The other thing that happened was that I saw myself as the author of my life and then mentally filtered out the contribution others played for me finding my place in life. In late March to early July I still felt that I like I had been subjected to some stuff that I hadn’t been responsible for. I was stuck in the victim mindset and did believe that others had power to do stuff to me. Sharon didn’t see it this way and was very good at directing my mind to the fact that each of us drive our own body and allow in whatever information we choose. If we do something, we’re deciding to do it. She was never uncaring about it, but she let me know it didn’t work for her and that, while it was my own journey, maybe it shouldn’t work for me either. Regardless, she knew I needed to figure some stuff out and was good enough to free-up my future. It hurt like crazy because I knew I was walking into a dark room of the unknown, alone. The alone was the thing that burned more than anything else, and that started to make me think, a lot. Why was I so afraid to be alone and how could that fear manifest itself within my life?

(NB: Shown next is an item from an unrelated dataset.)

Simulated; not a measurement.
{"formula": "Ge3N4", "space_group": "P6_3/m", "property": "point defect", "of": {"defect": "N vacancy", "site": ["N", "6h", 0.3306, 0.3028, 0.25]}, "method": {"name": "HSE06 supercell at one k-point, with the atoms held where r²SCAN left them after a search in PBEsol, and corrected for its size", "program": "VASP 6.6.1, with our DFT code for the band gap and the permittivities, and pydefect 0.10.1 for the correction", "known_error": "Seven anion vacancies' levels were 0.5 eV from measured ones on average."}, "notes": ["The remaining notes are on the crystal's structure and ground state.", "The gap in r²SCAN is typically 20 to 30% too narrow, by our tests."], "caution": "Some of these results are doubtful; see the notes after them.", "structure": {"cell": {"a": 8.044, "c": 3.08}, "sites": [["Ge", "6h", 0.1714, 0.4063, 0.25], ["N", "2c", "1/3", "2/3", 0.25], ["N", "6h", 0.3306, 0.3028, 0.25]], "relaxed_in": "r²SCAN", "starting_structure": "a calculated one from the Materials Project"}, "values": {"host_band_gap_eV": 3.7, "stable_charges": [1, -1, -2], "further_charges_may_be_stable": true, "transition_levels": [{"charges": "+1/-1", "above_valence_band_eV": 2.42, "below_conduction_band_eV": 1.28}, {"charges": "-1/-2", "above_valence_band_eV": 3.64, "below_conduction_band_eV": 0.06}]}, "ground_state": {"method": "r²SCAN", "program": "our DFT code", "energy_above_hull_meV_per_atom": 0, "magnetic_order": "none"}, "notes_on_the_results": {"notes": ["Charges from +3 to −3 were calculated, in a supercell of 84 atoms whose images lie 10.1 Å apart. There, at one mean-value k-point, away from Γ, VASP relaxed 19 defect structures with PBEsol, and then, with r²SCAN, the best at each charge that the defect held. A relaxation stops, often at its first step in the second functional, once it is predicted to gain under 4 meV more in the first or 8 meV in the second, and that gain is counted. One that runs out of steps may have up to 50 meV left. The size correction (after Kumagai and Oba) uses a static permittivity of 9.2 to 9.4 by axis. Of two sites it is on the one that is lowest at a charge of +3, by 0.43 eV in PBEsol. Its other charges were started only there, and on another site its levels may differ.", "VASP then ran HSE06 on five of the defect's structures and on the perfect cell, with the atoms held. Those are the states that were stable in r²SCAN or might become so, and the hybrid hasn't tested any other charge. The valence-band top is the perfect cell's highest level, moved by r²SCAN's step from its k-point to the true top, and the gap of 3.7 eV is HSE06's by our DFT code.", "As the Fermi level rises through the gap, the defect's charge goes from +1 to −1, then −2. (+1/−1) lies 2.42 eV above the valence-band top and 1.28 eV below the conduction-band bottom. It takes more than one electron at once, but there the charge 0 lies 0.04 eV higher, so near that a negative U isn't shown. (−1/−2) lies 3.64 eV above the valence-band top and 0.06 eV below the conduction-band bottom.", "Counting from the valence-band top, the study from r²SCAN's energies, in the same gap, has (+1/0) at 2.33 eV; (0/−1) at 2.38 eV; (−1/−2) at 3.53 eV.", "At a charge of +1, its 3 nearest Ge (at first 1.84 Å away) move by up to 0.8 Å outwards and 0.2 Å inwards. At a charge of −1, its 3 nearest Ge (at first 1.84 Å away) move by 0.1 to 0.4 Å inwards. At a charge of −2, with one unpaired electron and 31% of the atoms' spin on one Ge, its 3 nearest Ge (at first 1.84 Å away) move about 0.2 Å inwards.", "That near the conduction-band bottom, and at so high a charge, (−1/−2) may not lie in the gap at all, given the error of the correction for the cell's size.", "HSE06 often makes so wide a gap too narrow, by a few tenths of an eV or, in the widest, by over 2 eV, so levels may lie further from one edge or both than is given, and one just inside the true gap may be missed."]}, "run_times": {"this_property": ["Our DFT code, r²SCAN single point (14 atoms, 72 k-points): 7 s on 4 vCPUs (AMD EPYC).", "Our DFT code, HSE06 single point (14 atoms, 72 k-points): 19 s on 16 vCPUs (AMD EPYC).", "Our DFT code, r²SCAN single point with band energies (14 atoms, 160 k-points, bands at 4 k-points): 11 s on 4 vCPUs (AMD EPYC).", "Our DFT code, r²SCAN DFPT Γ-point phonons, permittivity and Born charges with their ground state (14 atoms, 144 k-points, further k-points of its own for the field's response): 40 s on 16 vCPUs (AMD EPYC).", "pydefect, finite-size charge corrections, 24 runs: 2 to 3 s each on 4 vCPUs (AMD EPYC), summing to 55 s.", "Its runs, timed or not, include those on the perfect crystal, and the semilocal search for the defect's structures."]}}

These kinds of unknowns mess my mind up so I ran into the room full speed and ended up hitting the wall on the other side. That was good. My face hurt and my head was ringing, but the answer was there right in front of me and hadn’t been too far away. It was actually related to the antiquated relationship goals that I had been pursuing. I feared being alone because that would mean I wasn’t in a relationship and therefore I was not complete. It created a nice co-dependence for me in that my self-esteem would come from the relationship and therefore from another person. Given my victim mindset that I was choosing to indulge, it was easy to view others has having done something to me. It they wanted space, as is completely normal and healthy for fully functioning adults, I would interpret this as a withdrawal, which would trigger the fear of being alone, which would fuel actions geared at bringing those things back on-line. If it didn’t restore things, I became the victim.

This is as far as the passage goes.